Let your subconscious do the work

I like how Hemingway would write first thing in the morning and then retire for the day by doing something completely different, like going for a walk and reading. This way, you're allowing your mind to continue working on what you have previously written about:

“It was in that room too that I learned not to think about anything that I was writing from the time I stopped writing until I started again the next day. That way my subconscious would be working on it and at the same time I would be listening to other people and noticing everything, I hoped; learning, I hoped; and I would read so that I would not think about my work and make myself impotent to do it.”
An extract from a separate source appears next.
-17.092], [-8.031, 4.396, -16.934], [-8.035, 1.742, -16.93], [-3.822, 4.329, -17.078], [-3.823, 1.78, -17.066], [-5.926, 1.759, -15.641], [-5.948, 4.348, -15.572], [-10.095, 1.759, -15.576], [-10.048, 4.317, -15.512], [-1.738, 4.384, -15.621], [-1.736, 1.805, -15.614], [-12.053, 3.085, -15.096], [-4.007, 3.087, -15.02], [-7.953, 3.108, -14.911], [-12.144, 0.453, -14.833], [-3.878, 0.469, -14.75], [-7.946, 0.57, -14.357], [-6.122, 2.727, -13.426], [-1.664, 0.527, -13.507], [-9.652, 2.724, -13.381], [-6.425, 0.668, -13.22], [-2.985, 2.633, -13.101], [-9.357, 0.691, -13.141], [-0.219, 2.596, -13.07], [-12.444, 0.608, -12.945], [-3.432, 0.628, -12.904], [-6.266, 3.23, -11.521], [-9.513, 3.232, -11.49], [-6.301, 5.129, -11.432], [-9.473, 5.125, -11.388], [-3.141, 3.215, -11.27], [-0.046, 3.208, -11.262], [-12.597, 5.087, -11.219], [-3.186, 5.092, -11.203], [-7.88, 2.555, -10.613], [-7.88, 0.591, -10.498], [-4.766, 2.538, -10.476], [-11.009, 2.534, -10.456], [-10.998, 0.585, -10.394], [-4.792, 0.587, -10.393], [-1.596, 0.58, -10.331], [-1.598, 2.525, -10.347], [-7.875, 3.208, -8.743], [-7.873, 5.112, -8.677], [-4.745, 3.208, -8.645], [-11.01, 3.207, -8.634], [-4.762, 5.104, -8.601], [-11.0, 5.102, -8.598], [-1.588, 5.097, -8.545], [-1.586, 3.208, -8.554], [-9.424, 0.583, -7.721], [-6.329, 0.585, -7.715], [-3.181, 0.58, -7.692], [-12.575, 0.58, -7.689], [-9.42, 2.547, -7.752], [-6.327, 2.548, -7.754], [-3.184, 2.542, -7.704], [-12.572, 2.54, -7.7], [-6.3, 0.009, -5.905], [-6.297, 3.208, -5.924], [-3.153, 0.006, -5.886], [-3.152, 3.212, -5.893], [-12.578, 0.006, -5.884], [-12.578, 3.212, -5.89], [-9.43, 0.01, -5.907], [-9.431, 3.208, -5.923], [-7.864, 2.55, -4.994], [-7.864, 0.584, -4.994], [-4.718, 2.55, -4.994], [-4.718, 0.584, -4.994], [-1.573, 2.55, -4.994], [-1.573, 0.584, -4.994], [-11.009, 2.55, -4.994], [-11.009, 0.584, -4.994], [-4.718, 0.012, -3.178], [-4.718, 3.217, -3.178], [-1.573, 0.012, -3.178], [-1.573, 3.217, -3.178], [-11.009, 0.012, -3.178], [-11.009, 3.217, -3.178], [-7.864, 0.012, -3.178], [-7.864, 3.217, -3.178], [-6.291, 2.55, -2.27], [-6.291, 0.584, -2.27], [-3.145, 2.55, -2.27], [-3.145, 0.584, -2.27], [-12.582, 2.55, -2.27], [-12.582, 0.584, -2.27], [-9.436, 2.55, -2.27], [-9.436, 0.584, -2.27], [-3.145, 0.012, -0.454], [-3.145, 3.217, -0.454], [-12.582, 0.012, -0.454], [-12.582, 3.217, -0.454], [-9.436, 0.012, -0.454], [-9.436, 3.217, -0.454], [-6.291, 0.012, -0.454], [-6.291, 3.217, -0.454], [-4.718, 2.55, 0.454], [-4.718, 0.584, 0.454], [-1.573, 2.55, 0.454], [-1.573, 0.584, 0.454], [-11.009, 2.55, 0.454], [-11.009, 0.584, 0.454], [-7.864, 2.55, 0.454], [-7.864, 0.584, 0.454], [-1.573, 0.012, 2.27], [-1.573, 3.217, 2.27], [-11.009, 0.012, 2.27], [-11.009, 3.217, 2.27], [-7.864, 0.012, 2.27], [-7.864, 3.217,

“To keep my mind off writing sometimes after I had worked I would read writers who were writing then, such as Aldous Huxley, D.H. Lawrence or any who had books published that you could get from Sylvia Beach’s library or find along the quais.”


Change where you write

Finally, in the spirit of Hemingway, I will try to write more outside of my home office. I can see how getting out of the house and writing in a quiet place, such as a library or in nature, might be a good idea. Writing in cafes, on the other hand, was never my thing. I want to experiment more and try writing in public places that don't appear to be conducive to creating. I'm curious to see how a change of scenery will affect my writing.

Reading about Ernest Hemingway's stay in Paris piqued my interest in his personal life. I discovered that he was born in Oak Park, Illinois, not far from where I live now. This is a place I definitely want to visit soon.